Let us consider a curve $ u=u(t)$ , $ v=v(t)$ in the parametric domain of a parametric surface $ {\bf r}={\bf r}(u,v)$ as shown in Fig. 3.1. Then $ {\bf r}={\bf r}(t)={\bf r}(u(t), v(t))$ is a parametric curve lying on the surface $ {\bf r}={\bf r}(u,v)$ . The tangent vector to the curve on the surface is evaluated by differentiating $ {\bf r}(t)$ with respect to the parameter $ t$ using the chain rule and is given by
$\displaystyle \dot{\bf r}(t) = {\bf r}_u\dot{u} + {\bf r}_v\dot{v}\;,$     (3.1)

where subscripts $ u$ and $ v$ denote partial differentiation with respect to $ u$ and $ v$ , respectively.
Figure 3.1: The mapping of a curve in 2-D parametric space onto a 3-D parametric surface
\begin{figure}\centerline{ \psfig{file=fig/cos.eps,height=2.0in}}\end{figure}
The tangent plane at point $ P$ can be considered as a union of the tangent vectors of the form (3.1) for all $ {\bf r}(t)$ through $ P$ as illustrated in Fig. 3.2. Point $ P$ corresponds to parameters $ u_p$ , $ v_p$ . Since the tangent vector (3.1) consists of a linear combination of two surface tangents along iso-parametric curves $ {\bf r}_u$ and $ {\bf r}_v$ , the equation of the tangent plane at $ {\bf r}(u_p, v_p)$ in parametric form with parameters $ \mu$ , $ \nu$ is given by
$\displaystyle {\bf T}_p(\mu, \nu) = {\bf r}(u_p, v_p) + \mu {\bf r}_u(u_p, v_p) + \nu {\bf r}_v(u_p, v_p)\;.$     (3.2)

Figure 3.2: The tangent plane at a point on a surface
\begin{figure}\centerline{ \psfig{file=fig/tplane.eps,height=2.0in}}\end{figure}

The surface normal vector is perpendicular to the tangent plane (see Fig. 3.3) and hence the unit normal vector is given by

$\displaystyle {\bf N} = \frac{{\bf r}_u \times {\bf r}_v}{\vert{\bf r}_u \times {\bf r}_v\vert}\;.$     (3.3)

By using (3.3), the equation of the tangent plane at $ {\bf r}(u_p, v_p)$ can be written in the implicit form as
$\displaystyle ({\bf r} - {\bf r}(u_p, v_p))\cdot{\bf N}(u_p, v_p)=0\;,$     (3.4)

where $ {\bf r}$ is a point on the tangent plane.
Figure 3.3: The normal to the point on a surface
\begin{figure}\centerline{\psfig{file=fig/normal2.eps,height=2.0in}}\end{figure}

Definition 3.1.1. A regular (ordinary) point $ P$ on a parametric surface is defined as a point where $ {\bf r}_u \times {\bf r}_v \neq {\bf0}$ . A point which is not a regular point is called a singular point.

The condition $ {\bf r}_u \times {\bf r}_v \neq {\bf0}$ requires that at point $ P$ the vectors $ {\bf r}_u$ and $ {\bf r}_v$ do not vanish and have different directions, i.e. $ {\bf r}_u$ and $ {\bf r}_v$ are linearly independent.
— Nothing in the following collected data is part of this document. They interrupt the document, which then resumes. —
Relaxed structures from a DFT study of interstitial F at the 1/2⟨110⟩ 60° dislocation in Ir (Fm-3m)

They can include metastable forms and reference structures, such as a clean host or a free molecule. Learned potentials proposed many of the starting structures, and made any amorphous part.

The defect in the dipole's cell (FIr630), relaxed in PBEsol with the first 420 atoms held:
631
Lattice="41.2196 0 -0.6772 1.2199 26.5685 0.7014 0 0 8.1259" pbc="T T T"
Ir 24.336 1.26 -0.314
Ir 26.027 3.374 -0.24
Ir 32.51 5.323 -0.163
Ir 27.737 5.492 -0.171
Ir 22.82 5.698 -0.175
Ir 37.247 5.254 -0.142
Ir 34.148 7.5 -0.118
Ir 38.822 7.468 -0.115
Ir 29.502 7.641 -0.119
Ir 24.94 7.872 -0.109
Ir 20.484 8.04 -0.073
Ir 35.735 9.694 -0.085
Ir 40.367 9.702 -0.11
Ir 31.114 9.81 -0.072
Ir 26.536 10.019 -0.053
Ir 16.011 7.983 0.024
Ir 21.998 10.23 -0.01
Ir 28.119 12.183 -0.007
Ir 23.564 12.403 0.025
Ir 17.475 10.246 0.074
Ir 19.005 12.484 0.07
Ir 25.146 14.57 0.064
Ir 15.953 14.682 0.139
Ir 20.551 14.695 0.09
Ir 22.118 16.889 0.12
Ir 12.946 10.178 0.213
Ir 14.444 12.432 0.158
Ir 11.351 14.57 0.23
Ir 23.715 19.074 0.159
Ir 25.382 21.24 0.206
Ir 11.497 7.925 0.259
Ir 9.859 12.287 0.304
Ir 23.893 25.694 0.313
Ir 8.376 9.992 0.387
Ir 5.27 12.09 0.448
Ir 6.76 14.384 0.36
Ir 2.274 7.549 0.544
Ir 6.922 7.704 0.468
Ir 3.773 9.811 0.503
Ir 3.997 3.19 0.607
Ir 0.762 5.301 0.563
Ir 5.506 5.436 0.586
Ir 7.292 1.122 0.678
Ir 8.803 3.365 0.669
Ir 10.305 5.602 0.677
Ir 12.145 1.304 0.775
Ir 17.028 1.386 0.948
Ir 13.699 3.519 0.879
Ir 21.9 1.357 1.022
Ir 18.641 3.585 1.041
Ir 28.447 3.265 1.122
Ir 23.597 3.489 1.104
Ir 15.245 5.711 1.092
Ir 39.614 5.263 1.228
Ir 30.131 5.398 1.186
Ir 25.317 5.599 1.183
Ir 20.22 5.746 1.175
Ir 36.484 7.469 1.239
Ir 41.159 7.496 1.235
Ir 31.819 7.558 1.235
Ir 27.206 7.746 1.238
Ir 18.258 8.008 1.315
Ir 22.705 7.995 1.259
Ir 33.421 9.737 1.276
Ir 38.051 9.682 1.26
Ir 28.818 9.905 1.289
Ir 24.265 10.141 1.319
Ir 30.401 12.073 1.334
Ir 19.733 10.259 1.379
Ir 25.842 12.299 1.363
Ir 21.284 12.469 1.398
Ir 27.432 14.466 1.405
Ir 22.851 14.649 1.43
Ir 6.988 25.452 1.382
Ir 13.752 7.978 1.495
Ir 15.216 10.219 1.49
Ir 16.726 12.467 1.462
Ir 13.652 14.636 1.533
Ir 18.251 14.704 1.465
Ir 24.428 16.827 1.468
Ir 15.171 16.891 1.512
Ir 19.802 16.921 1.481
Ir 12.038 19.034 1.535
Ir 16.707 19.131 1.51
Ir 21.382 19.122 1.511
Ir 8.789 21.141 1.481
Ir 13.537 21.285 1.504
Ir 18.272 21.353 1.531
Ir 10.291 23.387 1.456
Ir 15.081 23.522 1.514
Ir 11.82 25.629 1.454
Ir 12.154 12.372 1.579
Ir 9.054 14.484 1.645
Ir 10.546 16.768 1.584
Ir 7.398 18.868 1.626
Ir 23.007 21.306 1.554
Ir 24.653 23.467 1.613
Ir 19.867 23.557 1.579
Ir 16.652 25.742 1.564
Ir 21.483 25.749 1.647
Ir 9.222 7.81 1.74
Ir 10.664 10.097 1.656
Ir 7.565 12.187 1.735
Ir 5.95 16.577 1.71
Ir 26.309 25.604 1.682
Ir 6.079 9.893 1.807
Ir 4.466 14.286 1.794
Ir 1.602 3.119 1.934
Ir 3.131 5.362 1.928
Ir 4.603 7.618 1.871
Ir 1.461 9.747 1.895
Ir 2.972 12.011 1.86
Ir 4.875 1.031 1.997
Ir 6.399 3.274 1.99
Ir 7.892 5.521 1.958
Ir 9.719 1.218 2.072
Ir 11.224 3.461 2.081
Ir 14.583 1.353 2.225
Ir 19.468 1.397 2.347
Ir 16.165 3.555 2.34
Ir 12.782 5.647 2.277
Ir 24.336 1.26 2.395
Ir 21.138 3.581 2.435
Ir 26.027 3.374 2.469
Ir 32.51 5.323 2.546
Ir 27.737 5.492 2.538
Ir 17.706 5.741 2.507
Ir 22.82 5.698 2.534
Ir 37.247 5.254 2.567
Ir 34.148 7.5 2.59
Ir 38.822 7.468 2.594
Ir 29.502 7.641 2.589
Ir 24.94 7.872 2.6
Ir 20.484 8.04 2.636
Ir 35.735 9.694 2.624
Ir 40.367 9.702 2.598
Ir 31.114 9.81 2.636
Ir 16.011 7.983 2.732
Ir 26.536 10.019 2.656
Ir 21.998 10.23 2.698
Ir 28.119 12.183 2.702
Ir 23.564 12.403 2.733
Ir 17.475 10.246 2.783
Ir 19.005 12.484 2.778
Ir 25.146 14.57 2.772
Ir 15.953 14.682 2.848
Ir 20.551 14.695 2.799
Ir 17.486 16.921 2.847
Ir 22.118 16.889 2.828
Ir 6.395 21.055 2.807
Ir 11.166 21.22 2.848
Ir 7.888 23.301 2.78
Ir 12.688 23.464 2.837
Ir 9.407 25.544 2.772
Ir 12.946 10.178 2.922
Ir 14.444 12.432 2.867
Ir 11.351 14.57 2.938
Ir 12.857 16.839 2.896
Ir 9.711 18.96 2.923
Ir 14.371 19.093 2.871
Ir 19.045 19.142 2.863
Ir 23.715 19.074 2.867
Ir 25.382 21.24 2.915
Ir 15.905 21.333 2.87
Ir 20.639 21.343 2.898
Ir 17.475 23.554 2.904
Ir 14.233 25.7 2.857
Ir 11.497 7.925 2.968
Ir 9.859 12.287 3.013
Ir 8.244 16.68 2.993
Ir 22.258 23.529 2.953
Ir 23.893 25.694 3.022
Ir 19.07 25.762 2.969
Ir 8.376 9.992 3.096
Ir 6.76 14.384 3.069
Ir 6.922 7.704 3.177
Ir 3.773 9.811 3.212
Ir 5.27 12.09 3.156
Ir 3.997 3.19 3.316
Ir 0.762 5.301 3.272
Ir 5.506 5.436 3.295
Ir 2.274 7.549 3.253
Ir 7.292 1.122 3.386
Ir 8.803 3.365 3.377
Ir 10.305 5.602 3.386
Ir 12.145 1.304 3.484
Ir 13.699 3.519 3.587
Ir 17.028 1.386 3.657
Ir 21.9 1.357 3.731
Ir 18.641 3.585 3.749
Ir 28.447 3.265 3.831
Ir 23.597 3.489 3.813
Ir 15.245 5.711 3.801
Ir 39.614 5.263 3.937
Ir 30.131 5.398 3.894
Ir 25.317 5.599 3.892
Ir 20.22 5.746 3.883
Ir 36.484 7.469 3.947
Ir 41.159 7.496 3.944
Ir 31.819 7.558 3.943
Ir 27.206 7.746 3.947
Ir 18.258 8.008 4.023
Ir 22.705 7.995 3.968
Ir 33.421 9.737 3.985
Ir 38.051 9.682 3.968
Ir 28.818 9.905 3.998
Ir 24.265 10.141 4.028
Ir 30.401 12.073 4.043
Ir 19.733 10.259 4.088
Ir 25.842 12.299 4.071
Ir 21.284 12.469 4.106
Ir 27.432 14.466 4.114
Ir 22.851 14.649 4.139
Ir 6.988 25.452 4.091
Ir 13.752 7.978 4.203
Ir 15.216 10.219 4.199
Ir 16.726 12.467 4.17
Ir 13.652 14.636 4.241
Ir 18.251 14.704 4.174
Ir 24.428 16.827 4.177
Ir 15.171 16.891 4.221
Ir 19.802 16.921 4.19
Ir 12.038 19.034 4.244
Ir 16.707 19.132 4.218
Ir 21.382 19.122 4.219
Ir 8.789 21.141 4.19
Ir 13.537 21.285 4.213
Ir 18.272 21.353 4.239
Ir 10.291 23.387 4.164
Ir 15.081 23.522 4.222
Ir 11.82 25.629 4.163
Ir 12.154 12.372 4.288
Ir 10.546 16.768 4.292
Ir 7.398 18.868 4.335
Ir 23.007 21.306 4.263
Ir 24.653 23.467 4.322
Ir 19.867 23.557 4.287
Ir 16.652 25.742 4.273
Ir 9.222 7.81 4.449
Ir 10.664 10.097 4.365
Ir 7.565 12.187 4.444
Ir 9.054 14.484 4.353
Ir 5.95 16.577 4.419
Ir 26.309 25.604 4.39
Ir 21.483 25.749 4.355
Ir 6.079 9.893 4.516
Ir 4.466 14.286 4.503
Ir 1.602 3.119 4.642
Ir 3.131 5.362 4.637
Ir 4.603 7.618 4.579
Ir 1.461 9.747 4.604
Ir 2.972 12.011 4.569
Ir 4.875 1.031 4.705
Ir 6.399 3.274 4.699
Ir 7.892 5.521 4.667
Ir 9.719 1.218 4.78
Ir 11.224 3.461 4.79
Ir 14.583 1.353 4.933
Ir 16.165 3.555 5.048
Ir 12.782 5.647 4.985
Ir 24.336 1.26 5.103
Ir 19.468 1.397 5.056
Ir 21.138 3.581 5.144
Ir 26.027 3.374 5.178
Ir 27.737 5.492 5.246
Ir 17.706 5.741 5.216
Ir 22.82 5.698 5.243
Ir 32.51 5.323 5.254
Ir 37.247 5.254 5.275
Ir 34.148 7.5 5.299
Ir 38.822 7.468 5.302
Ir 29.502 7.641 5.298
Ir 24.94 7.872 5.308
Ir 20.484 8.04 5.344
Ir 35.735 9.694 5.333
Ir 40.367 9.702 5.307
Ir 31.114 9.81 5.345
Ir 16.011 7.983 5.441
Ir 26.536 10.019 5.365
Ir 21.998 10.23 5.407
Ir 28.119 12.183 5.411
Ir 23.564 12.403 5.442
Ir 17.475 10.246 5.492
Ir 19.005 12.484 5.487
Ir 25.146 14.57 5.481
Ir 20.551 14.695 5.508
Ir 22.118 16.889 5.537
Ir 6.395 21.055 5.516
Ir 7.888 23.301 5.489
Ir 12.688 23.464 5.546
Ir 9.407 25.544 5.481
Ir 12.946 10.178 5.63
Ir 14.444 12.432 5.576
Ir 11.351 14.57 5.647
Ir 15.953 14.682 5.556
Ir 12.857 16.839 5.605
Ir 17.486 16.921 5.556
Ir 9.711 18.96 5.631
Ir 14.371 19.093 5.58
Ir 19.045 19.142 5.572
Ir 23.715 19.074 5.576
Ir 11.166 21.22 5.557
Ir 25.382 21.24 5.623
Ir 15.905 21.333 5.579
Ir 20.639 21.343 5.607
Ir 17.475 23.554 5.613
Ir 14.233 25.7 5.565
Ir 11.497 7.925 5.676
Ir 9.859 12.287 5.722
Ir 8.244 16.68 5.702
Ir 22.258 23.529 5.662
Ir 23.893 25.694 5.73
Ir 19.07 25.762 5.678
Ir 8.376 9.992 5.804
Ir 6.76 14.384 5.778
Ir 6.922 7.704 5.885
Ir 3.773 9.811 5.921
Ir 5.27 12.09 5.865
Ir 3.997 3.19 6.024
Ir 0.762 5.301 5.981
Ir 5.506 5.436 6.003
Ir 2.274 7.549 5.961
Ir 7.292 1.122 6.095
Ir 8.803 3.365 6.086
Ir 10.305 5.602 6.094
Ir 12.145 1.304 6.192
Ir 13.699 3.519 6.296
Ir 17.028 1.386 6.366
Ir 21.9 1.357 6.439
Ir 28.447 3.265 6.539
Ir 23.597 3.489 6.521
Ir 18.641 3.585 6.458
Ir 15.245 5.711 6.509
Ir 39.614 5.263 6.645
Ir 30.131 5.398 6.603
Ir 25.317 5.599 6.6
Ir 20.22 5.746 6.592
Ir 36.484 7.469 6.656
Ir 41.159 7.496 6.652
Ir 31.819 7.558 6.652
Ir 27.206 7.746 6.655
Ir 18.258 8.008 6.732
Ir 22.705 7.995 6.677
Ir 33.421 9.737 6.694
Ir 38.051 9.682 6.677
Ir 28.818 9.905 6.707
Ir 24.265 10.141 6.737
Ir 19.733 10.259 6.796
Ir 30.401 12.073 6.752
Ir 25.842 12.299 6.78
Ir 21.284 12.469 6.815
Ir 27.432 14.466 6.823
Ir 22.851 14.649 6.848
Ir 6.988 25.452 6.799
Ir 13.752 7.978 6.912
Ir 15.216 10.219 6.908
Ir 16.726 12.467 6.879
Ir 18.251 14.704 6.882
Ir 24.428 16.827 6.886
Ir 15.171 16.891 6.929
Ir 19.802 16.921 6.899
Ir 16.707 19.132 6.927
Ir 21.382 19.122 6.928
Ir 8.789 21.141 6.899
Ir 13.537 21.285 6.922
Ir 18.272 21.353 6.948
Ir 10.291 23.387 6.873
Ir 15.081 23.522 6.931
Ir 11.82 25.629 6.871
Ir 12.154 12.372 6.997
Ir 13.652 14.636 6.95
Ir 10.546 16.768 7.001
Ir 7.398 18.868 7.043
Ir 12.038 19.034 6.952
Ir 23.007 21.306 6.971
Ir 24.653 23.467 7.03
Ir 19.867 23.557 6.996
Ir 16.652 25.742 6.982
Ir 10.664 10.097 7.074
Ir 9.054 14.484 7.062
Ir 5.95 16.577 7.128
Ir 26.309 25.604 7.099
Ir 21.483 25.749 7.064
Ir 9.222 7.81 7.158
Ir 6.079 9.893 7.224
Ir 7.565 12.187 7.153
Ir 4.466 14.286 7.211
Ir 3.131 5.362 7.346
Ir 4.603 7.618 7.288
Ir 1.461 9.747 7.313
Ir 2.972 12.011 7.277
Ir 4.875 1.031 7.414
Ir 1.602 3.119 7.351
Ir 6.399 3.274 7.407
Ir 7.892 5.521 7.376
Ir 9.719 1.218 7.489
Ir 11.224 3.461 7.498
Ir 14.583 1.353 7.642
Ir 12.782 5.647 7.694
Ir 19.468 1.397 7.765
Ir 16.165 3.555 7.757
Ir 21.138 3.581 7.852
Ir 17.706 5.741 7.925
Ir 6.395 21.055 8.225
Ir 7.888 23.301 8.198
Ir 9.407 25.544 8.19
Ir 12.857 16.839 8.313
Ir 17.486 16.921 8.265
Ir 9.711 18.96 8.34
Ir 14.371 19.093 8.289
Ir 19.045 19.142 8.28
Ir 11.166 21.22 8.266
Ir 15.905 21.333 8.287
Ir 20.639 21.343 8.316
Ir 12.688 23.464 8.254
Ir 17.475 23.554 8.321
Ir 14.233 25.7 8.274
Ir 8.244 16.68 8.411
Ir 22.258 23.529 8.371
Ir 19.07 25.762 8.387
Ir 29.177 1.057 -0.291
Ir 38.829 0.827 -0.163
Ir 34.02 0.863 -0.242
Ir 35.646 3.044 -0.179
Ir 30.854 3.175 -0.222
Ir 40.423 3.062 -0.122
Ir 37.292 11.89 -0.069
Ir 38.833 14.103 -0.065
Ir 40.36 16.336 -0.094
Ir 41.841 18.588 -0.114
Ir 32.691 11.987 -0.033
Ir 34.27 14.167 -0.004
Ir 29.712 14.356 0.035
Ir 35.839 16.332 0.022
Ir 31.303 16.529 0.074
Ir 26.731 16.737 0.105
Ir 37.392 18.474 0.062
Ir 32.92 18.695 0.122
Ir 28.347 18.903 0.152
Ir 34.714 20.837 0.208
Ir 30.041 21.056 0.2
Ir 31.829 23.194 0.275
Ir 27.038 23.388 0.267
Ir 28.714 25.515 0.337
Ir 3.671 16.475 0.434
Ir 40.466 20.864 0.358
Ir 36.766 22.924 0.41
Ir 33.559 25.302 0.366
Ir 0.675 11.943 0.549
Ir 2.179 14.201 0.508
Ir 41.884 23.082 0.547
Ir 38.43 25.158 0.469
Ir 2.471 0.96 0.61
Ir 36.427 0.818 1.15
Ir 31.597 0.956 1.078
Ir 26.756 1.16 1.052
Ir 38.035 3.039 1.201
Ir 33.254 3.093 1.151
Ir 34.882 5.267 1.204
Ir 41.114 14.138 1.243
Ir 34.989 11.924 1.305
Ir 39.595 11.898 1.259
Ir 36.553 14.103 1.325
Ir 38.11 16.279 1.327
Ir 39.62 18.56 1.33
Ir 38.117 20.753 1.317
Ir 2.161 25.298 1.295
Ir 31.99 14.256 1.372
Ir 33.568 16.412 1.407
Ir 29.022 16.633 1.447
Ir 4.015 20.987 1.371
Ir 5.499 23.218 1.398
Ir 35.153 18.57 1.463
Ir 30.635 18.797 1.494
Ir 26.038 18.994 1.512
Ir 32.347 20.947 1.541
Ir 27.707 21.152 1.562
Ir 34.252 23.063 1.646
Ir 29.423 23.293 1.628
Ir 31.127 25.411 1.701
Ir 2.85 18.652 1.826
Ir 39.391 23.028 1.81
Ir 35.975 25.178 1.766
Ir 0.056 0.894 1.922
Ir 1.4 16.395 1.869
Ir 40.958 25.245 1.892
Ir 29.178 1.056 2.418
Ir 34.012 0.867 2.462
Ir 38.863 0.857 2.547
Ir 35.647 3.042 2.53
Ir 30.853 3.177 2.487
Ir 1.585 20.934 2.529
Ir 40.439 3.08 2.588
Ir 37.291 11.891 2.641
Ir 38.838 14.089 2.65
Ir 40.358 16.341 2.619
Ir 41.831 18.596 2.617
Ir 32.692 11.987 2.675
Ir 34.271 14.163 2.705
Ir 29.709 14.348 2.743
Ir 35.843 16.338 2.728
Ir 37.398 18.502 2.716
Ir 3.073 23.138 2.689
Ir 4.572 25.368 2.702
Ir 31.294 16.519 2.783
Ir 26.732 16.737 2.814
Ir 32.893 18.668 2.833
Ir 28.349 18.901 2.862
Ir 34.502 20.746 2.91
Ir 30.032 21.057 2.919
F 36.474 21.064 2.946
Ir 40.319 20.87 3.042
Ir 31.831 23.195 2.989
Ir 27.034 23.387 2.976
Ir 28.715 25.513 3.046
Ir 3.672 16.475 3.143
Ir 5.111 18.758 3.068
Ir 37.025 23.164 3.147
Ir 33.548 25.297 3.076
Ir 2.178 14.201 3.216
Ir 38.553 25.215 3.19
Ir 2.467 0.957 3.32
Ir 0.675 11.942 3.257
Ir 41.838 23.067 3.252
Ir 31.593 0.955 3.787
Ir 26.757 1.16 3.761
Ir 36.436 0.823 3.856
Ir 38.038 3.041 3.91
Ir 33.255 3.09 3.861
Ir 34.881 5.267 3.913
Ir 34.988 11.925 4.015
Ir 39.595 11.896 3.969
Ir 36.551 14.106 4.035
Ir 41.113 14.141 3.956
Ir 38.101 16.313 4.032
Ir 2.152 25.291 4.005
Ir 31.991 14.255 4.081
Ir 33.567 16.408 4.114
Ir 35.158 18.555 4.145
Ir 39.586 18.59 4.063
Ir 3.97 20.988 4.067
Ir 5.487 23.212 4.106
Ir 29.023 16.635 4.157
Ir 30.637 18.799 4.21
Ir 26.038 18.993 4.22
Ir 32.347 20.956 4.29
Ir 27.708 21.153 4.275
Ir 34.328 23.078 4.328
Ir 29.422 23.292 4.337
Ir 31.125 25.41 4.41
Ir 2.855 18.645 4.533
Ir 39.429 23.043 4.541
Ir 35.994 25.217 4.478
Ir 0.055 0.897 4.632
Ir 1.401 16.392 4.577
Ir 38.11 20.814 4.573
Ir 40.957 25.254 4.61
Ir 29.177 1.056 5.126
Ir 34.021 0.863 5.171
Ir 35.646 3.045 5.239
Ir 30.854 3.176 5.196
Ir 1.568 20.931 5.248
Ir 38.837 0.832 5.258
Ir 40.425 3.066 5.298
Ir 37.292 11.891 5.349
Ir 40.356 16.345 5.322
Ir 41.832 18.584 5.311
Ir 32.691 11.987 5.384
Ir 38.832 14.102 5.353
Ir 34.268 14.164 5.415
Ir 35.838 16.336 5.437
Ir 3.074 23.134 5.403
Ir 4.57 25.367 5.413
Ir 29.713 14.356 5.452
Ir 31.306 16.531 5.495
Ir 26.732 16.737 5.523
Ir 37.37 18.517 5.456
Ir 32.926 18.698 5.546
Ir 28.347 18.904 5.572
Ir 34.697 20.841 5.619
Ir 30.042 21.058 5.634
Ir 31.837 23.197 5.695
Ir 27.033 23.388 5.686
Ir 5.114 18.754 5.776
Ir 40.381 20.87 5.783
Ir 36.794 22.988 5.767
Ir 33.559 25.304 5.779
Ir 28.712 25.513 5.755
Ir 2.18 14.199 5.923
Ir 3.672 16.473 5.852
Ir 38.461 25.164 5.904
Ir 2.466 0.957 6.03
Ir 0.675 11.94 5.965
Ir 41.841 23.076 5.973
Ir 31.599 0.956 6.494
Ir 26.756 1.16 6.47
Ir 36.428 0.82 6.567
Ir 38.034 3.04 6.62
Ir 33.253 3.1 6.57
Ir 34.883 5.269 6.622
Ir 41.251 0.874 6.662
Ir 34.988 11.924 6.724
Ir 39.595 11.895 6.676
Ir 36.552 14.101 6.742
Ir 41.115 14.136 6.659
Ir 38.103 16.309 6.737
Ir 2.147 25.289 6.715
Ir 31.99 14.254 6.79
Ir 33.578 16.432 6.825
Ir 39.602 18.566 6.763
Ir 4.023 20.984 6.779
Ir 5.496 23.218 6.812
Ir 29.024 16.636 6.865
Ir 35.185 18.608 6.875
Ir 30.64 18.796 6.913
Ir 26.037 18.993 6.929
Ir 37.032 20.723 7.005
Ir 32.37 20.955 6.978
Ir 27.696 21.153 6.981
Ir 29.433 23.296 7.045
Ir 34.319 23.094 7.061
Ir 31.14 25.411 7.118
Ir 2.852 18.652 7.24
Ir 39.296 22.935 7.229
Ir 36.01 25.204 7.194
Ir 1.401 16.391 7.285
Ir 40.901 25.204 7.318
Ir 1.589 20.94 7.94
Ir 3.096 23.134 8.107
Ir 4.579 25.37 8.119
Ir 5.111 18.756 8.484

As we discussed in Sect. 1.3.6, in some design problems we need to employ triangular patches defined by parametrization over a rectangular domain. Such a degenerated patch can be generated by collapsing one boundary curve into a single point or by arranging for two partial derivatives $ {\bf r}_u$ and $ {\bf r}_v$ at one of the corners of a quadrilateral patch to be collinear. In both cases $ {\bf r}_u \times {\bf r}_v$ has zero magnitude at the degenerate corner point and (3.3) cannot be used. Conditions for the existence of surface normals at these degenerate corner points have been discussed in [116,92,453,457]. The concept of a regular surface requires additional conditions beyond the existence of a tangent plane everywhere on the surface, such as absence of self-intersections. This concept is presented fully in do Carmo [76].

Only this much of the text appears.